▸ What you should do
Print the lines in the listing below that fall between the line with "Simulation summary" and the line with "Calculations on a neutral nickel", those two lines included, exactly as they stand and with nothing else.

▸ Available records
DFT results

Formula	Space group	Case	experiment	Method	Result
matlockite-type bismuth oxyiodide	-	Cd_Bi center, site fraction 1/8	-	PBE+D3(BJ)	cell parameter a 3.969 Å; c 9.308 Å; ⟨dNN⟩ (dopant site, 4-fold coordination) 2.392 Å; relative change in volume per atom 0.406 %
orthorhombic PtNiAl₂	Pmn2₁, orthorhombic	-	-	DFT-PBEsol	cell parameter a 4.122 Å; cell length b 5.132 Å; c 5.145 Å
WSSe	-	isolated sheet	-	DFT-PBE	cell parameter a 11.27 Å; vertical height h between the lowest and highest atoms 3.250 Å
triclinic FeTi₂P₂Cl₂	P1, triclinic	Se_P center (4-fold site), site fraction 1/8	-	DFT-PBEsol	cell parameter a 3.373 Å; cell length b 5.969 Å; c 6.521 Å; ⟨dNN⟩ (dopant site, 4-fold coordination) 2.484 Å
orthorhombic HfZr₃O₈	Pmm2, orthorhombic	-	-	DFT-r2SCAN	cell parameter a 3.593 Å; cell length b 7.184 Å; c 5.213 Å
rhombohedral Cd₃HgTe₄	R3m, rhombohedral	-	-	DFT-PBE	cell parameter a 4.689 Å; c 45.88 Å
In2GaAlP4	Cm	-	-	DFT-PBEsol	cell parameter a 26.22 Å; cell length b 4.001 Å; c 6.941 Å; interaxial angle β in the conventional cell 95.09 degrees
trigonal W₂SSe₃	P3m1, trigonal	Br_S center, site fraction 1/4	-	PBE+D3(BJ)	cell parameter a 3.251 Å; c 12.71 Å; ⟨dNN⟩ (dopant site, 3-fold coordination) 2.630 Å; relative change in volume per atom 0.916 %
4H-Ag	P63/mmc	Pb substituting for Ag (site 2 of 2), 1 in 36	-	DFT-PBEsol	cell parameter a 2.882 Å; c 9.422 Å; ⟨dNN⟩ (dopant site, 12-fold coordination) 2.938 Å; relative change in volume per atom 1.398 %
trigonal HfNbSnS₆	P3m1, trigonal	Cl_S center (site 5 of 6), site fraction 1/24	-	PBE+D3(BJ)	cell parameter a 3.563 Å; c 17.32 Å; ⟨dNN⟩ (dopant site, 3-fold coordination) 2.711 Å; relative change in volume per atom 1.658 %
CoCuO4	Cmmm	Zn substituting for Cu, 1 in 4	-	DFT-PBEsol	cell parameter a 6.073 Å; cell length b 6.299 Å; c 2.898 Å; ⟨dNN⟩ (dopant site, 6-fold coordination) 1.970 Å; relative change in volume per atom 2.000 %
CaMgAsBr	Pmm2	-	-	DFT-PBE	cell parameter a 4.590 Å; cell length b 4.758 Å; c 6.133 Å
tetragonal MoGeSi	I4mm, tetragonal	Mn_Mo center, site fraction 1/9	-	DFT-PBE	cell parameter a 3.265 Å; c 8.061 Å; ⟨dNN⟩ (dopant site, 10-fold coordination) 2.646 Å; relative change in volume per atom -1.007 %
trigonal HgZn₃Te₄	P3m1, trigonal	Al_Zn center (site 1 of 3), 16.7% Al-doped	-	DFT-r2SCAN	cell parameter a 4.459 Å; c 14.34 Å; ⟨dNN⟩ (dopant site, 4-fold coordination) 2.676 Å; relative change in volume per atom 2.035 %
rhombohedral GaAlO₃	R32, rhombohedral	Zn_Al center, site fraction 1/8	-	DFT-PBEsol	cell parameter a 4.910 Å; c 13.28 Å; ⟨dNN⟩ (dopant site, 6-fold coordination) 2.048 Å; relative change in volume per atom 1.203 %
ThOs2Si2	I4/mmm	Au substituting for Os, 1 in 10	-	DFT-r2SCAN	cell parameter a 4.208 Å; c 9.896 Å; ⟨dNN⟩ (dopant site, 4-fold coordination) 2.537 Å; relative change in volume per atom 0.592 %
hexagonal ZrMoN₂	P6̄m2, hexagonal	W_Mo center, 8.33% W-doped	-	DFT-r2SCAN	cell parameter a 3.641 Å; c 4.464 Å; ⟨dNN⟩ (dopant site, 5-fold coordination) 2.104 Å; relative change in volume per atom -0.024 %
ReNCl4	I4	-	a = 8.267, c = 4.051 Å (crystal structure determination)	rev-vdW-DF2	cell parameter a 8.209 Å; c 3.991 Å
MgY2Ge2	P4/mbm	Si substituting for Ge, 12.5% Si	-	DFT-PBEsol	cell parameter a 7.195 Å; c 4.184 Å; mean dopant–nearest-neighbour distance 2.462 Å; relative change in volume per atom -0.348 %
orthorhombic Nb₂AsP	Imm2, orthorhombic	-	-	DFT-PBEsol	cell parameter a 3.355 Å; cell length b 3.403 Å; c 11.45 Å; density ρ 7.415 g/cm3; mean NN distance 2.541 Å; min. internuclear distance 2.515 Å
D023 zirconium trialuminide	I4/mmm, tetragonal	W_Zr center, 25% W-doped	-	DFT-r2SCAN	cell parameter a 3.953 Å; c 16.94 Å; ⟨dNN⟩ (dopant site, 12-fold coordination) 2.836 Å; relative change in volume per atom -4.022 %
trigonal WMoPt₃Al₇	P312, trigonal	Ga_Pt center (site 2 of 3), 16.7% Ga-doped	-	DFT-r2SCAN	cell parameter a 4.942 Å; c 8.515 Å; ⟨dNN⟩ (dopant site, 12-fold coordination) 2.790 Å; relative change in volume per atom 0.288 %
trigonal ScAgGe	P31m, trigonal	-	-	DFT-r2SCAN	cell parameter a 6.883 Å; c 4.031 Å
tetragonal AuAg₉In₂	P4/mmm, tetragonal	-	-	DFT-r2SCAN	cell parameter a 4.192 Å; c 12.31 Å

Simulation summary

With PBEsol, we obtain for a neutral cobalt vacancy (14-fold site) in Ga3Co4Fe in R-3m (periodic cell with 32 atoms) a mean outward shift of the defect site's first shell of neighbours of -0.023 Å and a largest shift of a host atom of 0.078 Å.
With r2SCAN, we obtain for a neutral carbon vacancy in AlYCO in P63mc (periodic cell with 32 atoms) a mean outward shift of the defect site's first shell of neighbours of 0.178 Å and a largest shift of a host atom of 0.189 Å.
Calculations on neutral antisite iron on the iridium sublattice (next to 2 Fe, 8 Ir and 2 Mo) in Ir6FeMo in P4/mmm (periodic cell with 32 atoms) with r2SCAN (remark: not the ground state) yield a mean outward shift of the defect site's first shell of neighbours of -0.011 Å and a largest shift of a host atom of 0.024 Å.
Calculations on a neutral Al vacancy in Sm3AlC in Pm-3m (40-atom cell) with PBEsol yield a mean outward shift of the defect site's first shell of neighbours of 0.106 Å and a largest shift of a host atom of 0.106 Å.
Calculations on a neutral nickel vacancy (14-fold site) in Al5Ni2Pt2Ru in P4mm (periodic cell with 40 atoms) with r2SCAN yield a mean outward shift of the defect site's first shell of neighbours of -0.016 Å and a largest shift of a host atom of 0.080 Å.
Calculations on a neutral gallium vacancy in Ga2Rh3Ca in P6/mmm (periodic cell with 36 atoms) with r2SCAN yield a mean outward shift of the defect site's first shell of neighbours of -0.052 Å and a largest shift of a host atom of 0.101 Å.
Calculations on a neutral lanthanum vacancy (next to 3 P and 3 Te) in La8AsP3Te4 in R-3m (periodic cell with 32 atoms) with r2SCAN yield a mean outward shift of the defect site's first shell of neighbours of 0.056 Å and a largest shift of a host atom of 0.137 Å.
With r2SCAN, we obtain for a neutral chromium vacancy in Pt6CrHf in P4/mmm (periodic cell with 32 atoms) a mean outward shift of the defect site's first shell of neighbours of -0.016 Å and a largest shift of a host atom of 0.042 Å.
Calculations on a neutral Co vacancy in V4Fe3Co in P4/mmm (32-atom cell) with r2SCAN (remark: doubtful) yield a mean outward shift of the defect site's first shell of neighbours of -0.083 Å and a largest shift of a host atom of 0.083 Å.
Calculations on a neutral Ru vacancy in RuAgO4 in C2/c (24-atom cell) with PBEsol yield a mean outward shift of the defect site's first shell of neighbours of 0.698 Å and a largest shift of a host atom of 0.905 Å.
With HSE06, we obtain for a neutral fluorine vacancy in RuFrF6 in R-3m (periodic cell with 24 atoms) a mean outward shift of the defect site's first shell of neighbours of 0.045 Å and a largest shift of a host atom of 0.318 Å.
With r2SCAN, we obtain for a neutral barium vacancy in In6ZnBa in P4/mmm (periodic cell with 32 atoms) a mean outward shift of the defect site's first shell of neighbours of -0.041 Å and a largest shift of a host atom of 0.106 Å.
Calculations on a neutral Sr vacancy (23-fold site) in Sr3VSi2O8 in P-3m1 (42-atom cell) with r2SCAN (remark: doubtful: the result may have an error that comes from the set-up or the analysis) yield a mean outward shift of the defect site's first shell of neighbours of 0.164 Å.
Calculations on a neutral tellurium vacancy (site 7 of 10) in Nb3Te5 in P1 (periodic cell with 32 atoms) with r2SCAN yield a mean outward shift of the defect site's first shell of neighbours of -0.035 Å and a largest shift of a host atom of 0.149 Å.
With r2SCAN, we obtain for a neutral gallium vacancy (site 2 of 2) in ordered Ga0.5Al0.5P in Pmm2 (periodic cell with 48 atoms) a mean outward shift of the defect site's first shell of neighbours of -0.023 Å and a largest shift of a host atom of 0.040 Å.
With PBEsol, we obtain for a neutral Co vacancy (site 1 of 5) in IrCo14Ni in P4/mmm (32-atom cell) a mean outward shift of the defect site's first shell of neighbours of -0.030 Å and a largest shift of a host atom of 0.040 Å.
With r2SCAN, we obtain for neutral antisite platinum on the zinc sublattice (5-fold site) in Ga4Zn3PtSr2 in P-4m2 (periodic cell with 30 atoms) a mean outward shift of the defect site's first shell of neighbours of -0.017 Å and a largest shift of a host atom of 0.278 Å.
With PBEsol, we obtain for a neutral lanthanum vacancy in BiLaO3 in P21/c (periodic cell with 40 atoms) a mean outward shift of the defect site's first shell of neighbours of 0.478 Å and a largest shift of a host atom of 0.870 Å.
With r2SCAN, we obtain for a neutral scandium vacancy (11-fold site) in Sc5Ge3 in Fmmm (periodic cell with 32 atoms) a mean outward shift of the defect site's first shell of neighbours of -0.043 Å and a largest shift of a host atom of 0.285 Å.
With r2SCAN, we obtain for a neutral Cu vacancy in PtCu2Al in P4/mmm (32-atom cell) a mean outward shift of the defect site's first shell of neighbours of -0.028 Å and a largest shift of a host atom of 0.087 Å.
With HSE06, we obtain for a neutral aluminum vacancy in Al2S2Se in I41md (periodic cell with 40 atoms) a mean outward shift of the defect site's first shell of neighbours of -0.402 Å and a largest shift of a host atom of 1.061 Å.
Calculations on neutral antisite gallium on the gold sublattice (site 4 of 4) in Ga2Au8Mg in P-1 (periodic cell with 33 atoms) with r2SCAN yield a mean outward shift of the defect site's first shell of neighbours of -0.005 Å and a largest shift of a host atom of 0.573 Å.
Calculations on a neutral lanthanum vacancy (next to 4 La and 12 Ni) in Ni8ScLa3 in Cm (periodic cell with 36 atoms) with r2SCAN yield a mean outward shift of the defect site's first shell of neighbours of -0.080 Å and a largest shift of a host atom of 0.646 Å.
Calculations on a neutral scandium vacancy in AgMnSc2C in P4/mmm (periodic cell with 30 atoms) with r2SCAN (remark: not the ground state) yield a mean outward shift of the defect site's first shell of neighbours of 0.052 Å and a largest shift of a host atom of 0.163 Å.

▸ Response below
Simulation summary

With PBEsol, we obtain for a neutral cobalt vacancy (14-fold site) in Ga3Co4Fe in R-3m (periodic cell with 32 atoms) a mean outward shift of the defect site's first shell of neighbours of -0.023 Å and a largest shift of a host atom of 0.078 Å.
With r2SCAN, we obtain for a neutral carbon vacancy in AlYCO in P63mc (periodic cell with 32 atoms) a mean outward shift of the defect site's first shell of neighbours of 0.178 Å and a largest shift of a host atom of 0.189 Å.
Calculations on neutral antisite iron on the iridium sublattice (next to 2 Fe, 8 Ir and 2 Mo) in Ir6FeMo in P4/mmm (periodic cell with 32 atoms) with r2SCAN (remark: not the ground state) yield a mean outward shift of the defect site's first shell of neighbours of -0.011 Å and a largest shift of a host atom of 0.024 Å.
Calculations on a neutral Al vacancy in Sm3AlC in Pm-3m (40-atom cell) with PBEsol yield a mean outward shift of the defect site's first shell of neighbours of 0.106 Å and a largest shift of a host atom of 0.106 Å.
Calculations on a neutral nickel vacancy (14-fold site) in Al5Ni2Pt2Ru in P4mm (periodic cell with 40 atoms) with r2SCAN yield a mean outward shift of the defect site's first shell of neighbours of -0.016 Å and a largest shift of a host atom of 0.080 Å.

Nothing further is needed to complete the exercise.